EVANSVILLE – Preparation is key when it comes to student loans, according to Bill Wozniak.

College graduation season is wonderful, Wozniak said, but after the celebrations the reality of student loan debt sinks in.

Wozniak, INvestEd marketing vice president, said the nonprofit not only works to help students before and during college, but also after graduation. INvestEd is a Carmel-based nonprofit that provides financial-aid literacy to Hoosier students and

families. They also offer tuition loans and loan refinancing.

How much do students owe?

Student debt is more than $1.5 trillion nationwide, and Wozniak said it continues to rise in “big amounts every year.”

As for Indiana, he said the average college graduate has more than $29,000 in student loans. That can grow to $37,000 in “student-related debt,” which would include expenses like book fees on a credit card.

“Indiana is in line with the national figure,” Wozniak said. “We’re the middle of the pack as far as how much student loan debt graduates have.”

Wozniak stressed the importance of preparing for college by applying for as much “free money” as possible - file the FAFSA, apply for scholarships and other financial aid to make potential student loan debt as little as possible.

But sometimes debt is inevitable, he said, so he offered tips for managing debt post-graduation.

“What happens is sometimes students listen and sometimes they don’t,” Wozniak said. “And sometimes even when they do the best they can, there’s still debt.”

Know what you owe: Understand if your loans are federal or private, what the interest rates are, and what the repayment terms include, Wozniak said.

Some people may have multiple loans and could be eligible for federal student loan consolidation.

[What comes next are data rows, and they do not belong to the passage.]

O 5.714 9.881 -6.649
O -4.272 12.344 -6.637
O -1.423 12.284 -6.628
O 1.423 12.263 -6.621
O 4.275 12.337 -6.636
O -0.013 9.762 -6.54
Al -0.021 6.406 -5.855
Al -1.576 9.118 -5.782
Al 1.553 9.113 -5.809
Al -5.693 6.57 -5.669
Al -2.851 6.569 -5.654
Al 2.864 6.561 -5.68
Al 5.694 6.577 -5.657
Al -4.309 9.038 -5.655
Al 4.316 9.05 -5.694
Al -5.692 11.504 -5.668
Al -2.883 11.523 -5.676
Al 2.875 11.512 -5.657
Al -1.433 13.918 -5.663
Al 1.429 13.9 -5.68
Al -4.274 13.973 -5.667
Al 4.266 13.968 -5.659
Al -0.005 11.484 -5.642
Al 5.699 11.503 -5.63
O -4.257 5.754 -4.712
O -1.38 5.766 -4.73
O 1.396 5.775 -4.702
O 4.257 5.76 -4.717
O -5.692 8.201 -4.693
O -2.83 8.232 -4.714
O 2.809 8.22 -4.715
O 5.683 8.22 -4.708
O 1.425 10.629 -4.71
O -4.272 10.683 -4.704
O -1.446 10.666 -4.717
O 4.27 10.672 -4.701
O -5.669 13.149 -4.675
O 0.004 13.126 -4.691
O 2.84 13.137 -4.694
O -2.844 13.15 -4.7
O 5.673 13.159 -4.672
Cu 0.809 7.51 -3.604
Cu -1.31 5.864 -2.869
Cu -2.945 8.221 -2.856
Cu -1.567 10.926 -2.864
Cu 2.873 3.247 -2.833
Cu -2.883 3.321 -2.845
Cu -0.006 3.272 -2.831
Cu 1.503 5.444 -2.808
Cu 2.969 8.29 -2.842
Cu 1.379 10.578 -2.846
Cu -0.636 8.851 -2.554
O -0.005 3.281 -0.979
O -0.002 8.227 -0.906
Al 0.002 4.929 -0.018

Cu in place of one O atom (Al20Cu21O39, charge -1), loosely relaxed in r2SCAN:
80
Lattice="0 9.8552 0 7.1124 4.1063 -5.6475 -7.1124 4.1063 -5.6475" pbc="T T T"
Al 0.035 8.204 -11.208
O 0.017 9.863 -10.348
O 0.03 14.696 -10.269
Cu -1.483 7.409 -8.464
Cu 1.548 7.383 -8.49
Cu -2.849 9.865 -8.499
Cu 0.001 9.891 -8.503
Cu 2.882 9.872 -8.516
Cu -1.418 12.32 -8.508
Cu 1.444 12.302 -8.509
Cu -2.861 14.756 -8.476
Cu 2.883 14.753 -8.494
Cu 0.028 14.704 -8.449
O -4.274 7.371 -6.661
O 1.48 7.36 -6.675
O 0.008 9.859 -6.662
O 2.885 9.857 -6.653
O -1.408 12.338 -6.654
O -5.699 4.894 -6.615
O -2.837 4.92 -6.63
O 0.019 4.914 -6.619
O 2.865 4.909 -6.63
O 5.698 4.914 -6.599
O -1.419 7.387 -6.636
O 4.295 7.381 -6.647
O -5.687 9.86 -6.62
O -2.838 9.852 -6.648
O 5.716 9.873 -6.592
O -4.268 12.307 -6.632
O 1.435 12.319 -6.639
O 4.275 12.31 -6.59
Al 1.451 9.027 -5.769
Al -5.676 6.55 -5.699
Al -2.837 6.564 -5.675
Al 0.022 6.565 -5.737
Al 2.872 6.561 -5.674
Al 5.704 6.559 -5.675
Al -4.263 9.021 -5.704
Al -1.402 9.026 -5.653
Al 4.299 9.025 -5.687
Al -2.833 11.499 -5.705
Al 0.013 11.498 -5.687
Al 2.853 11.49 -5.656
Al -4.254 13.956 -5.682
Al -1.41 13.964 -5.654
Al 1.438 13.951 -5.662
Al -5.661 11.48 -5.601
Al 4.269 13.956 -5.649
Al 5.712 11.466 -5.534
O -2.885 8.2 -4.759
O -1.42 10.719 -4.762
O -4.253 5.748 -4.727
O -1.417 5.746 -4.726
O 1.462 5.731 -4.722
O 4.278 5.752 -4.709
O -5.678 8.187 -4.731
O 2.893 8.202 -4.739
O 5.706 8.189 -4.719
O -4.24 10.66 -4.711
O 1.433 10.676 -4.747
O 4.263 10.653 -4.68
O -2.825 13.137 -4.726
O 0.014 13.137 -4.715
O 2.841 13.133 -4.704
O -5.603 13.159 -4.651
O 5.651 13.164 -4.641
Cu 0.227 8.119 -3.992
Cu -2.814 3.259 -2.862
Cu -0.007 3.267 -2.853
Cu 2.827 3.281 -2.856
Cu 1.384 5.835 -2.852
Cu -3.016 8.171 -2.871
Cu 2.748 8.209 -2.867
Cu 1.235 10.416 -2.865
Cu -1.435 10.808 -2.873
Cu -1.305 6.036 -2.845
Cu -0.855 8.643 -2.262
O 0.009 3.272 -0.993
O 0.031 8.182 -0.678
Al 0.015 4.911 -0.025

Others may qualify for federal programs like income-based repayment.

“The beginning of it all is sorting out what is there,” Wozniak said. “And it can be in a few different places.”

Set a repayment goal: Many want to pay back the lowest cost, Wozniak said, and in the shortest time.

The problem?

That can be difficult because it makes the monthly payment higher, and at a cost many recent college graduates can’t afford.

INvestED officials work to help families refinance loans which could include a lower monthly payment, lower interest rate, or lower overall cost.

“We work with them to have a manageable monthly payment even though it may extend the loan and they pay a little more interest in the long run,” he said. “The goal is the lowest overall loan cost, but sometimes it has to be the lowest monthly payment for practicality purposes. It’s a case-by-case basis.”

Take action: Don’t waste time, Wozniak advised. Be proactive and take care of loans now so you don’t overpay or miss opportunities from the start because you were in the wrong payment plan.

“Ignoring the debt doesn’t make it go away,” he said.

These tips aren’t exclusive to young people, he stressed, but to anyone who may have student loans.